2) How to measure the marketing outcomes when the results seem all sketchy and non-attributable?
3) How to manage the significant tussle between the digital and traditional?
4) How to reduce customer acquisition costs and enhance the ROI? A metric that seems to be only thing the board cares about.
I have had many conversations in various contexts in the recent past –with industry observers and senior managers of various firms, large and small. The stories are even more egregious in the start-up world. Many well-funded startups die at the altar of marketing and back-breaking customer acquisition costs.
Three critical points:
1. The way marketing spend is allocated can best be described as ‘old school’ i.e., % of revenues. Is it still valid?
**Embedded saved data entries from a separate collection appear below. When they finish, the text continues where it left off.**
DFT results

YZn3As3 (space group P63/mmc), on the lattice of YZn3P3 by SOGGA11 => DOS within ~0.4 eV of E_F 0.084 states/eV per atom
Ta2W2S7Se (space group P3m1, #156) by rVV10 => DOS within ~0.4 eV of E_F 0.465 states/eV per atom, Voigt–Reuss–Hill shear modulus 32.85 GPa, Young's modulus (Voigt–Reuss–Hill average) 80.91 GPa, elastic stiffness c11 163.3 GPa, elastic stiffness c12 23.49 GPa, elastic stiffness c13 20.44 GPa
Y3BiO (space group Pm-3m, #221) by MS-B86bl => DOS within ~0.4 eV of E_F 0.989 states/eV per atom
Ba3SrGa4Si4 (space group P-6m2, #187), uniaxially strained by -0.75% along [0001] by MS-PBEl => DOS within ~0.4 eV of E_F 0.429 states/eV per atom, E_strained − E_unstrained 0.421 meV per atom, uniaxial stress (+ tensile, − compressive) -0.546 GPa
Sc8Zr2ZnIn (space group I4/mmm, #139) by vdW-DF-cx => DOS within ~0.4 eV of E_F 1.356 states/eV per atom
TiNbB4 (space group Pmma), 2 + 2 superlattice by r²SCAN+SOC => DOS within ~0.4 eV of E_F 0.257 states/eV per atom
ZrNb2MoS8 (space group P3m1, #156) by DFT-r2SCAN => DOS within ~0.4 eV of E_F 0.291 states/eV per atom, spin polarization near the Fermi level -32.25 %, maximum local spin moment 0.501 μB
V3PtS3Se5 (space group P3m1) by vdW-DF2 => DOS within ~0.4 eV of E_F 0.672 states/eV per atom, spin polarization near the Fermi level 75.68 %, maximum local spin moment 1.231 μB
Ta2TiCo9 (space group P-3m1), -1.5% biaxial strain in the (0001) plane by mBEEF => DOS within ~0.4 eV of E_F 0.700 states/eV per atom
RhPtCu2Te8 (space group C2/m, #12) by DFT-PBEsol => DOS within ~0.4 eV of E_F 0.470 states/eV per atom, Voigt–Reuss–Hill shear modulus 27.80 GPa, Young's modulus (Voigt–Reuss–Hill average) 70.59 GPa, highest Γ-point phonon frequency of the simulation cell 207.8 cm^-1, ΔH_mix relative to PtCuTe4 (P2/m) and RhCuTe4 (P2/m) 1.420 meV per atom, VRH Poisson's ratio 0.270
SnMoTe4 (space group Pmmn) by r²SCAN+rVV10 => DOS within ~0.4 eV of E_F 0.545 states/eV per atom
Ag2GeTe3 (space group Cm, #8) by vdW-DF-cx => DOS within ~0.4 eV of E_F 0.289 states/eV per atom
TiSn3S6Te2 (space group P3m1, #156), uniaxial [11-20] strain of -4.5%, laterally clamped by HSE06+D3(BJ) => DOS within ~0.4 eV of E_F 0.189 states/eV per atom, E_strained − E_unstrained 18.85 meV per atom, uniaxial stress (+ tensile, − compressive) -6.163 GPa
TaNbMo8 (space group P-1, #2) by r²SCAN+SOC => DOS within ~0.4 eV of E_F 0.481 states/eV per atom, ΔH_mix relative to TaMo4 (I4/m) and NbMo4 (I4/m) 0.082 meV per atom
VSnO4 (space group I41md) by GAM => DOS within ~0.4 eV of E_F 0.370 states/eV per atom, spin polarization near the Fermi level 99.99 %, maximum local spin moment 1.173 μB
Hg5Sn3Se8 (space group R-3m, #166) by EV93 => DOS within ~0.4 eV of E_F 0.297 states/eV per atom
SnGeSi4 (space group P3m1, #156), uniaxially strained by -1.6% along [0001] by PBEsol+SOC => DOS within ~0.4 eV of E_F 0.089 states/eV per atom
CTiV (space group P-3m1), 4 + 4 superlattice by DFT-r2SCAN => DOS within ~0.4 eV of E_F 0.712 states/eV per atom
LaZrGe (space group Fmmm, #69) by DFT-HSE06 => DOS within ~0.4 eV of E_F 1.056 states/eV per atom
PdAuO2 (space group P2/m, #10) by DFT-PBEsol => DOS within ~0.4 eV of E_F 0.319 states/eV per atom, highest Γ-point phonon frequency of the simulation cell 584.7 cm^-1
LuWO4 (space group P2/c, #13), +1.6% isotropic strain within the (010) plane by r²SCAN+D3(BJ) => DOS within ~0.4 eV of E_F 0.426 states/eV per atom, E_strained − E_unstrained 5.576 meV per atom, ⟨σ_∥⟩ (tension positive) 4.667 GPa
FePb2 (space group Fmmm, #69) by BLYP => DOS within ~0.4 eV of E_F 1.000 states/eV per atom, maximum local spin moment 2.666 μB
In5P2AsNSb (space group Cm, #8) by r²SCAN+SOC => DOS within ~0.4 eV of E_F 0.057 states/eV per atom
LaYSc2Au4Ga4 (space group C2/m, #12) by DFT-HSE06 => DOS within ~0.4 eV of E_F 0.343 states/eV per atom
Sc8Zr2ZnHg (space group I4/mmm, #139), uniaxially strained by +1% along [110] by HSE12s => DOS within ~0.4 eV of E_F 1.025 states/eV per atom, E_strained − E_unstrained 0.582 meV per atom, uniaxial stress (+ tensile, − compressive) 0.848 GPa
ZrTiSe6 (space group Pm, #6) by GFN1-xTB (tight binding) => DOS within ~0.4 eV of E_F 0.540 states/eV per atom, highest Γ-point phonon frequency of the simulation cell 273.1 cm^-1
Mg2NbO3 (space group C2/m, #12), cell parameters taken from Mg2VO3 by vdW-DF-cx+U => DOS within ~0.4 eV of E_F 0.161 states/eV per atom
Ta2NbPt3Al6 (space group Cmmm, #65) by DFT-PBEsol => DOS within ~0.4 eV of E_F 0.443 states/eV per atom, highest Γ-point phonon frequency of the simulation cell 342.0 cm^-1
PtAu3Al8 (space group Pm-3m, #221) by rMS-RPBEl (remark: doubtful) => DOS within ~0.4 eV of E_F 0.386 states/eV per atom, ΔH_mix relative to AuAl2 (Fm-3m) and PtAl2 (Fm-3m) 1.427 meV per atom
Sc6As2PSe3 (space group C2/m), +1.2% uniaxial strain along [100] by DFT (LDA) => DOS within ~0.4 eV of E_F 0.381 states/eV per atom, E_strained − E_unstrained 1.296 meV per atom, uniaxial stress (+ tensile, − compressive) 1.880 GPa
Rh3Al (space group P4/mbm, #127), cell parameters taken from Pd3Al by DFT-PBEsol => DOS within ~0.4 eV of E_F 0.981 states/eV per atom
Ca4Zn (space group I4/mmm, #139) by r²SCAN+SOC => DOS within ~0.4 eV of E_F 0.921 states/eV per atom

2. Most firms struggle with developing cogent measurement systems that capture the right metrics and measure performance and ROI across channels.
3. More importantly, who owns the outcomes of above two exercises combined?
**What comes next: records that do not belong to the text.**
Computed values

Task: estimate the r2SCAN meta-GGA result for the Cd2MgS3 (10-10) surface (P-3m1, no. 164) (6.5 Å film).
Answer: ionisation energy 5.04 eV

Task: estimate the r2SCAN meta-GGA result for Ta-site Hf in Al2CTa3 (P4132, no. 213) (1 in 12).
Answer: ΔE_sub -0.22 eV

Q: What does HSE06 hybrid DFT give for a thin (11-20)-oriented layer of AgInTi (about 9 Å thick, with Au for the outermost Ag)?
A: The workfunction is 4.59 eV.

Q: What does HSE06 hybrid DFT give for a thin (100)-oriented layer of Co2Hf2In (about 7 Å thick (on the ordered crystal's own axes), with Mn for the outermost Co)?
A: The calculated energy gap is 0.00 eV.

Q: What does HSE06 hybrid DFT give for the BaCu2HfSe4 (001) surface (I222, no. 23) (8.5 Å film)?
A: The surface energy γ is 0.15 J/m2.

Q: What does r2SCAN meta-GGA give for a neutral Sn vacancy in VSnS3Te (P3m1) (24-atom cell)?
A: The DOS near EF (about ±0.4 eV) is 0.496 states/eV per atom, the spin polarisation near the Fermi level is 69.98 %, the net spin magnetic moment per cell is 1.02 μB and the maximum local spin moment is 1.366 μB.

Q: What does HISS give for a thin (110)-oriented layer of CaO3Sn (about 12 Å thick (on the ordered crystal's own axes), with Ba for the outermost Ca) (remark: doubtful: the cells may differ in a second way, such as a distortion that only some of them made, so their differences needn't come from the stated change)?
A: The CBM depth below vacuum is 1.69 eV.

Task: estimate the r2SCAN meta-GGA result for Ag-site Pt in AgMgY2 (Fm-3m, no. 225) (1 in 8).
Answer: ΔE_sub -1.95 eV

Q: What does DFT (PBEsol) give for Cl substituting for S (6-fold site) in Ta3S4 (P63/m) (1 in 16)?
A: The DOS near EF (about ±0.4 eV) is 0.349 states/eV per atom.

Q: What does DFT-LDA give for the AlAs2Ga4P3 (11-20) surface (R3m, no. 160) (7.8 Å film)?
A: The calculated Eg (direct) is 1.497 eV.

Task: estimate the vdW-DF2 result for La2Pt2Au (P4/mbm) (remark: doubtful).
Answer: DOS near EF (about ±0.2 eV) 0.532 states/eV per atom

Task: estimate the HSE12s result for Fe5Si (P-3m1, no. 164).
Answer: calculated energy gap 0.00 eV

Task: estimate the LAK result for the Cl2INa (10-10) surface (P63/mmc, no. 194) (11.4 Å film).
Answer: CBM depth below vacuum 4.41 eV

As measured, bulk ZrNi2Ga (L2_1 Heusler, Fm-3m) has a band gap of 0 eV (a metal, no gap).
Q: What does rev-vdW-DF2 give for the (110) surface of Heusler ZrNi2Ga (Fm-3m) (6.4 Å film)?
A: The calculated energy gap is 0.00 eV.

Task: estimate the HISS result for the neutral Mo vacancy in Hf2Mo3Si (P63/mmc, no. 194) (36-atom cell).
Answer: DOS near EF (about ±0.4 eV) 0.544 states/eV per atom

Task: estimate the r2SCAN meta-GGA result for the ClO2SbSr (110) surface (P21/m, no. 11) (10.5 Å film).
Answer: CBM depth below vacuum 2.64 eV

Many organizations have been using analytics to answer the above questions. But this in itself makes the CMO’s job even harder:
· Today, most firms have acquired ‘cutting-edge’ analytics suites and enterprise marketing automation tools. However, many of these technology sellers come in with awesome promises but rarely live up to them.
· Most end up as dashboards and report generators about which business heads and on-the-ground staff usually don’t care. Eventually, everyone finds a more immediate problem to solve: execution focus for results
· CMOs also have to deal with the lack of the right talent that bridges the gaps.
· Consequently, the technology ecosystem for most firms is a hodge-podge collection of various tools that rarely integrate well. Compounded problem! Now the CMO has to deal with multiple streams of data gushing in from all directions.
This brings us to an important question: What’s is the role of analytics in modern organizations? If done right, it should inform decision making, the organization structure and processes, and budget allocation/spend and ROIC. This is not just in the context of marketing but for all the functions of the organization.
If we think about it, the one person who cares the most about these metrics is either the Chairman of the Board, or probably the CFO. Here is an interesting interview with Wes Nichols, former CEO of MarketWatch. He lays out cogently many of the key issues discussed above.
The most intriguing question of all: Should analytics function report to the CFO?